Parts of the exercise:
a) List the three adjectives that follow "You are so" in the text about Kiedis cutting his hair.
b) Check each statement against the text about Kiedis cutting his hair, giving yes if it agrees or no if it does not, along with the deciding words quoted exactly: (i) Kiedis had found a pair of cuticle scissors; (ii) the narrator cut a chunk out of their own bangs during a video at home; (iii) Kiedis has been forced to have long hair.

Text excerpt:

----

Sticks and Stones and A Little Boy's Bones.

Kiedis tried to cut his own hair last week.

He only got a section of it, kind of by the crown over towards his forehead in a very thin, flat, lateral move that is easily disguisable by the rest of his mop, but I was shocked to find eight inch tendrils of golden locks strewn about my bathroom floor after getting out of the shower one afternoon.

He was startled when I asked him about it and became upset -- I can only assume he thought he was in trouble though I at no point expressed that to him. He'd found a pair of cuticle scissors that I thought were too dull to anything and apparently just went to town before giving up and running away, forgetting to clean up the evidence behind him.

I mean, I know all kids do this. I did this in first or second grade, a solid chunk right out of my Zooey-esque bangs smack in the center during a video at school. Nearly everyone I talked to said that yes, this is a thing that happens with children and many had done it themselves.

But when I asked Kiedis why he did this, as he's just begun to answer "Why?" questions with "Because ..." often ending with some echolalic response (but at least it means he's getting question and response patterns down!), he swiftly and deftly broke my heart.

"Because," he lilted, drawing out the central soft vowel sound, "Kiedis is stupid. Kiedis look like a girl. Kiedis is stupid."

Oh, no.

I asked him if someone said this to him at school and he hung his sweet head, chin trembling as he nodded. My heart shattered into a million pieces for my sweet, sensitive boy as I swept him up into a hug and he released pained sobs that I knew all too well, from my own childhood taunting, clinging to me in a way he so rarely does.

"Oh, Buddy, you are absolutely not stupid. You are so bright and smart and creative. You are great at puzzles and Legos and making things playing pretend and you are not at all stupid, honey, I promise you that."

He continued to wail into my shoulder as his hand sunk into the wet tangle of hair at the nape of my neck, gently twirling the strands between his miniature fingers.

"Did someone call you that because of your hair?"

He nodded, his forehead gently rapping into my collarbone as I brushed some of the thick, wavy strands behind his ear.

We've never forced him to have long hair -- it has always been his choice, one I actually check with him often, having to trust that when he answers he understands what I'm talking about and that I'm comprehending his answers correctly.

Kiedis, do you want short hair like Daddy?


But now ... I wasn't ready for this, for this kind of hurt to reach him for something so trivial.

He was too upset to answer more questions -- everything was with a "NO!" or "I don't want it!" as is typical when he melts down, so I hugged him as long as he'd let me and tried to curb my momma bear anger.

----

Supplied data:
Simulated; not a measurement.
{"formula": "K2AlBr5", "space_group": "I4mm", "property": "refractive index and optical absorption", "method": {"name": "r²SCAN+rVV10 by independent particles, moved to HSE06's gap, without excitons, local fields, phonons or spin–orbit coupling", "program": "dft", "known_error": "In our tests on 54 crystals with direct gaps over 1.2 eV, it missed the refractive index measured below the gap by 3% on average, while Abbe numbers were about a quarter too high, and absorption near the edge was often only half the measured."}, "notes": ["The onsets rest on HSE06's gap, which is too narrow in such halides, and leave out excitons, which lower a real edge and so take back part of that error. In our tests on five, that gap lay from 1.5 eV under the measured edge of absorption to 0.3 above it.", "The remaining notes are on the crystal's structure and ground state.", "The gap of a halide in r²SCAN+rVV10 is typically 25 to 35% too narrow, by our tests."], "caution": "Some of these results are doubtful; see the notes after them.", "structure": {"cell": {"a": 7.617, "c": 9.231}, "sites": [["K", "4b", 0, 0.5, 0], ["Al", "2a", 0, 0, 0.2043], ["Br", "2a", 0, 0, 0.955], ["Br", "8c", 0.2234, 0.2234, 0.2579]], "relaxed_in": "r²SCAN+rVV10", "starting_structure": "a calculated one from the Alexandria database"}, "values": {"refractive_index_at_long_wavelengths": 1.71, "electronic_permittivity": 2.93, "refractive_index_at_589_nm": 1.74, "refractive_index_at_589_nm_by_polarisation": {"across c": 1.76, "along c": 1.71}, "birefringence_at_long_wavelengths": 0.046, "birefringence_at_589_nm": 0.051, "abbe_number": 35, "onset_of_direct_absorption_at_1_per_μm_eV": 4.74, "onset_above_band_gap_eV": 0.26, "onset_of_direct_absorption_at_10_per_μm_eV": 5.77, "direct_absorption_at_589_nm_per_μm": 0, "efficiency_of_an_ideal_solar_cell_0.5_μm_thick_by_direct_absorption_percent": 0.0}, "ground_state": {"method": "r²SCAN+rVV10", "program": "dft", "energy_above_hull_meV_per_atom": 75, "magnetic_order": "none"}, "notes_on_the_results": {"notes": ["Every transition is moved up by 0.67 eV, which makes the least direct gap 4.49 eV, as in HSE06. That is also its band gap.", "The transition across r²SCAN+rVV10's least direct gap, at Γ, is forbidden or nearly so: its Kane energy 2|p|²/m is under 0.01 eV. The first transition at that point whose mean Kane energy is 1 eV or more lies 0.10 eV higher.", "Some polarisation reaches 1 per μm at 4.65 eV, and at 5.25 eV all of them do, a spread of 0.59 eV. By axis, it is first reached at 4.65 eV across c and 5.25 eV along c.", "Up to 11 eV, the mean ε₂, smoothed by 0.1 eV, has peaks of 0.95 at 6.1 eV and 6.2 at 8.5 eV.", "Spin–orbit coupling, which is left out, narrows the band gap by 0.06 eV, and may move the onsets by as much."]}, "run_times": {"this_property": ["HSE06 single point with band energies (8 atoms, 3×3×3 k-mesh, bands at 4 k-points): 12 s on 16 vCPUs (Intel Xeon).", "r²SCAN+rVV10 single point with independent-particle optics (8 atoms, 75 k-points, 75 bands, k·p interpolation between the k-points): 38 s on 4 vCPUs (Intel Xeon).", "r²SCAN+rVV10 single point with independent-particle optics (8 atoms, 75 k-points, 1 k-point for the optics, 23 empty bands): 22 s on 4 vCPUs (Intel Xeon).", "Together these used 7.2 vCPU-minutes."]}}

----

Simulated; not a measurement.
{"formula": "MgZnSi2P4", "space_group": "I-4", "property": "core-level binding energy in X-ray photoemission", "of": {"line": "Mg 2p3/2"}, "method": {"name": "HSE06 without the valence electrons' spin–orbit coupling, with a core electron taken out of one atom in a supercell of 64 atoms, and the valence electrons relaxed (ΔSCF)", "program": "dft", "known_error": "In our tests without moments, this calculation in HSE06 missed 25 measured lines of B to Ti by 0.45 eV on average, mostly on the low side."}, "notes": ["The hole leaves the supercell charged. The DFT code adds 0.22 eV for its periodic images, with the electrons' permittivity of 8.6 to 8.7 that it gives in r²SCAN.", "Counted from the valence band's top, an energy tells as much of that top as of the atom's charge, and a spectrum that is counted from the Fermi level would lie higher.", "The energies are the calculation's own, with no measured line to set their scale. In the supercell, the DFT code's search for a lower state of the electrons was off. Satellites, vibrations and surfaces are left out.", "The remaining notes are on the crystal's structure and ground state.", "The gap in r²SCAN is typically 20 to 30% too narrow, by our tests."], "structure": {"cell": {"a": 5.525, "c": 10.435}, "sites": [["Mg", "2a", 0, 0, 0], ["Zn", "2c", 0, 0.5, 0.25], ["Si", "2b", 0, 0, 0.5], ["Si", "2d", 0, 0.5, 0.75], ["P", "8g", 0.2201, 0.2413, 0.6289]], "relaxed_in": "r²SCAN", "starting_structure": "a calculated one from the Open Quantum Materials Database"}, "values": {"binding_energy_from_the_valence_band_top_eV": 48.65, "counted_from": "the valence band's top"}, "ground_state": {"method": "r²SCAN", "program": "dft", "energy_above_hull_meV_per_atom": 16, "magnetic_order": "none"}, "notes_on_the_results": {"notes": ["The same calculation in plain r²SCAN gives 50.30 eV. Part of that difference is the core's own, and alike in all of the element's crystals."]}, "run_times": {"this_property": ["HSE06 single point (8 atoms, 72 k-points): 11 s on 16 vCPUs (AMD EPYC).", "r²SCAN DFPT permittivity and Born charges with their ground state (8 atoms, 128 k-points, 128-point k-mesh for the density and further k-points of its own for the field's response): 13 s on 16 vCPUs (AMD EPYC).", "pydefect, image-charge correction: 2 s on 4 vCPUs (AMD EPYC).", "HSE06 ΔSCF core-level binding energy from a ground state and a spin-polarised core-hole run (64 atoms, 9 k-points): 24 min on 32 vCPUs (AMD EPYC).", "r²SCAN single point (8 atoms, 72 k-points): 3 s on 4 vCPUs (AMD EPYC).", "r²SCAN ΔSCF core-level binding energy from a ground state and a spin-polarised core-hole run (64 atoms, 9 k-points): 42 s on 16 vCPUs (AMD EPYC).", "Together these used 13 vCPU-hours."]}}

----

Exercise answers:
a)
- bright
- smart
- creative

b)
(i) Yes: "He'd found a pair of cuticle scissors"
(ii) No: "during a video at school"
(iii) No: "We've never forced him to have long hair"